« on: July 10, 2014, 06:35:11 PM »
We just sent out an action alert to our California members about an up-coming Senate hearing for California AB 2609, which would allow for homebrewer organizations to host homebrew events, in particular events like the Southern California Homebrewers Festival and the AHA National Homebrewers Conference. The bill recently was passed unanimously by the Assembly and is now scheduled for a hearing before the Senate Governmental Organizations Committee. We ask California homebrewers to write to the committee chair in support of the bill.Gary....I am glad that so far AB 2609 been passing easily. However I am confused by a recent amendment (7/2) to AB 2609. It reads.....Beer or wine produced pursuant to this section may only be provided or served to the public pursuant to paragraphs (1) and (3) within a clearly identified area, that includes, but is not limited to, a physical barrier with a monitored point of entry. Beer or wine produced by a beer manufacturer or winegrower as defined in Sections 23012 and 23013, respectively, and licensed by the department, shall not be provided or served to the public within this area.
You can see the alert at: http://www.homebrewersassociation.org/recent-alerts/legalize-ca-homebrew-events/.
It seems to me that homebrewed beer/wine has to be served in a seperate area than commercial beer/wine and you have to have a "hall monitor" watching people go in and out? Is that true?

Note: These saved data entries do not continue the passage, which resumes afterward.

formula & symmetry & system & functional & E$_f$ (unrelaxed) [eV] & total moment difference (final − initial) [μ_B] \\
\hline
O$_{12}$Pb$_4$Ti$_3$Zr & I4mm, #107 & neutral $\mathrm{V_{Ti}}$, 2a position, fractional coordinates 0, 0, 0.77, titanium-rich environment & r²SCAN & 17.11 & 2 \\
Ga$_2$LaNi & Cmmm, #65 & neutral $\mathrm{V_{Ni}}$, nickel-rich environment & r²SCAN & 1.59 & 0.0 \\
AsSY & Pnma, #62 & neutral $\mathrm{V_{S}}$, sulfur-rich environment & r²SCAN & 4.72 & 0.0 \\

Simulation summary

With vdW-DF, we obtain for L10 VRh (110) (film thickness 15.3 Å) an electron work function of 4.29 eV.
Calculations on a Sb-on-Zn substitution in wurtzite-stannite Cu<sub>2</sub>ZnSiSe<sub>4</sub> (1-in-4 replacement) with PET-OMat-S+D3(BJ) (machine-learned potential) yield an energy of substitution of 2.26 eV.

The problem I have with it is I am currently donating homebrew to various charities/non profit events. These events also feature commercial beer/wine to some degree. It is highly doubtful that anyone is going to set up a special area complete with a physical barrier and monitored point of entry just because there is homemade beer/wine. So any idea why this ridiculous amendment was put into AB 2609?